Sustainable Transportation Infrastructure and Materials
|Potential UCARE Research Position?||
|Paid or Volunteer||
|Hours Per Week||
Transportation infrastructure systems such as roadways, railroads, airports, and bridges are key public assets of any country in the world, and it is a great interest to develop relevant technologies for safer, more sustainable, energy-efficient, and environment-friendly performance of the infrastructure systems. Over the last several decades there has been a significant shift from the use of empirical approaches towards the use of mechanistic models and materials science to characterize and predict the behavior of infrastructure systems. These strongly depend on the involvement of multidisciplinary engineering knowledge and integrate it with experimental efforts, new theories, and advanced computational modeling methods. More particularly, there is a critical need to challenge the complex multiphysical (thermo-, mechanical-, hygro-, and chemical) and multiscale (material-mixture-structure) behavior of various multiphase (heterogeneous) infrastructure materials and structural systems for their optimized design and sustainable performance.
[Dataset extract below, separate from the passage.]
{"compound": "diamond cubic Si", "space_group": "Fd-3m", "system": "Tl on Si's site, charge 0, spin 1/2, about C3v symmetry, nucleus: Si with 4 Si at 2.35 to 2.36 Å, 3.71 Å from the atom with the most spin, mean of 3 alike", "method": "PBEsol on HSE06 geometries", "remark": "probably depends on the cell's size", "net spin on the atom (in its Voronoi cell) [electrons]": 0.023}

To that end, my research program seeks state-of-the-art excellence and technologies for the more sustainable transportation infrastructure and materials by integrating experimental, analytical, and computational approaches based on multiscale and multiphysics understanding. Student researchers who join my lab will assist graduate students for specific topics related to materials, infrastructures, and their linking to characterize properties and to model damage-induced behavior and performance.